§ Excerpted passage:
=== Begin Enclosure ===

Book Lovers' Soy Candles sample packs from Frostbeard Studio on Etsy ©Literati Girl

Book Lovers’ Soy Candles sample packs from Frostbeard Studio on Etsy ©Literati Girl

You know that Old Book smell you wish you could bottle? Well, it hasn’t been bottled, per se, but you CAN get candles with that particular scent!

Frostbeard Studio in Minneapolis, USA, specialises in Book Lovers’ candles made out of soy wax, which are infused with bookish scents.

Most of their candles come in 8oz jars and 3oz packs of wax tarts/melts, but they also offer themed tealight sample packs. How do you choose between such scents as Hatter’s Tea Party, Oxford Library, and Reading at the Café? I couldn’t is the easy answer, so I ordered the sample packs that intrigued me most, as well as one 8oz candle scented Don’t Panic (Fresh Towel).

So what did I get?

The Don’t Panic (Fresh Towel) candle smells just like fresh laundry. The scent is a blend of fresh laundry detergent and green tea. And even unlit, it fills the room with that fresh, clean scent!

The Bibliophile Sample Pack includes:

Old Books – which smells mildly of paper, dust, vanilla and fresh grass. It’s a lovely smell, even though I am not a fan of vanilla.
Oxford Library – which combines oakmoss, sandalwood, amber and leather for a pretty masculine but pleasing smell. Apparently, one customer called it “Freshly showered Sherlock.” Let’s go with that.
Book Cellar – which smells mildly of a combination of basements, dirt and vanilla bean. Again, quite a pleasing smell that captures that book cellar atmosphere, but once again, it contains vanilla.
Bookstore – which has a divine smell of driftwood, mahogany, coffee and a hint of leather. It smells like standing in line at the local bookstore’s coffee counter, at the end of a Saturday afternoon, behind an outdoorsy guy dressed in a leather jacket. Yes, it’s that specific. At least for me.

 

The British Sample Pack includes:

Sherlock’s Study – which has a smokey, masculine scent of pipe tobacco, cherrywood and fresh rain, and does kind of smell the way I’d really imagine Sherlock Holmes’ study to smell like  – you know, minus the mold cultures and rotting body parts.
Wibbly Wobbly Timey Wimey – admittedly, I didn’t really picture the TARDIS to smell like driftwood, blackcurrant tea and juniper, but it is a lovely, mild, timeless scent that fits a madman in a box.
Through the Wardrobe – which smells of Aspen winter, apple wood and spruce tree, and reminds me of winter and white Christmas spent wrapped in a blanket.

=== End Enclosure ===

§ Action item:
Use the excerpt on book-scented soy candles to answer these questions.
1. In which city is Frostbeard Studio located?
2. Which two things are blended in the scent of the Don't Panic (Fresh Towel) candle?
3. Which candle in the British Sample Pack smells of Aspen winter, apple wood and spruce tree?

§ Recorded information:
=== Begin Enclosure ===

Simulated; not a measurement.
{"formula": "GaCr3Se5", "space_group": "C2/m", "property": "effective masses", "method": {"name": "r²SCAN without spin–orbit coupling or phonons, as the bare bands' conductivity masses, averaged over each edge's carriers at 300 K", "program": "The DFT code and BoltzTraP2 26.3.1", "known_error": "We have no test on magnets, whose masses depend strongly on the functional."}, "notes": ["A carrier's mass is the harmonic mean over directions.", "The distance to the next band is the least at one k-point, among the states within 0.1 eV of the edge.", "A density-of-states mass is that of one band with both spins which would hold as many carriers.", "The moments are held in their order, which a real crystal may have lost at 300 K. Another order, even of nearly the same energy, can halve or double a heavy mass.", "Coordinates of k are in the reciprocal axes of the conventional cell.", "The remaining notes are on the crystal's structure and ground state.", "r²SCAN can choose the wrong magnetic order, or give one to a crystal that really has none."], "caution": "Some of these results are doubtful; see the notes after them.", "structure": {"cell": {"a": 20.248, "b": 3.657, "c": 12.726, "beta": 121.9}, "sites": [["Ga", "4i", 0.2152, 0, 0.2733], ["Cr", "2a", 0, 0, 0], ["Cr", "2c", 0, 0, 0.5], ["Cr", "4i", 0.3363, 0, 0.1131], ["Cr", "4i", 0.4823, 0, 0.7227], ["Se", "4i", 0.0748, 0, 0.8902], ["Se", "4i", 0.0941, 0, 0.4226], ["Se", "4i", 0.2477, 0, 0.8823], ["Se", "4i", 0.4163, 0, 0.8456], ["Se", "4i", 0.4228, 0, 0.3489]], "relaxed_in": "r²SCAN", "starting_structure": "a guess, made by putting other elements into another crystal's structure, and relaxing or resizing it with learned potentials"}, "values": {"electron_mass_mₑ": 2.7, "electron_masses_by_direction_mₑ": {"along b": 2.0, "at 10° from a": 2.3, "at 10° from the normal to the ab plane": 5.6}, "electron_density_of_states_mass_mₑ": 2.8, "effective_density_of_conduction_states_at_300_K_per_cm3": 1.2e+20, "conduction_bottom_at": "near k = (0, 0.4, 0)", "distance_to_the_next_conduction_band_of_its_spin_eV": 0.0, "distance_to_the_conduction_bottom_of_the_other_spin_eV": 0.74, "hole_mass_mₑ": 1.4, "hole_masses_by_direction_mₑ": {"along c": 0.85, "normal to the bc plane": 1.7, "along b": 3.1}, "hole_density_of_states_mass_mₑ": 1.0, "effective_density_of_valence_states_at_300_K_per_cm3": 2.7e+19, "valence_top_at": "zone-boundary point k = (1, 0, −0.5)", "distance_to_the_next_valence_band_of_its_spin_eV": 0.28, "distance_to_the_valence_top_of_the_other_spin_eV": 0.49}, "ground_state": {"method": "r²SCAN", "program": "dft", "energy_above_hull_meV_per_atom": 90, "magnetic_order": "ferromagnetic"}, "notes_on_the_results": {"notes": ["HSE06 puts the valence top at Γ, so the holes' masses may differ from these.", "The gap of these bands, 0.15 eV, is well under HSE06's, 0.73, but HSE06 can overstate the gaps of such compounds, so either may be the nearer.", "The real crystal may be a metal, without these band edges.", "The remaining notes are on the crystal's structure and ground state.", "Calculated moments can open a gap as narrow as this crystal's in one that is really a metal, as r²SCAN's do in TaSe₂, though a real gap may also be wider."]}, "run_times": {"this_property": ["r²SCAN single point with band energies, 6 runs (18 atoms, 120 k-points, spin-polarised): from 17 s (bands at 1 k-point) to 1.7 min (bands at 320 k-points) on 16 vCPUs (AMD EPYC), summing to 6.8 min.", "BoltzTraP2, band interpolation and Boltzmann transport (18 atoms, 7 bands, 554 irreducible k-points): 6 s on 4 vCPUs (AMD EPYC).", "Together these used 1.8 vCPU-hours."]}}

=== End Enclosure ===

§ Response:
1. Minneapolis
2. Fresh laundry detergent and green tea
3. Through the Wardrobe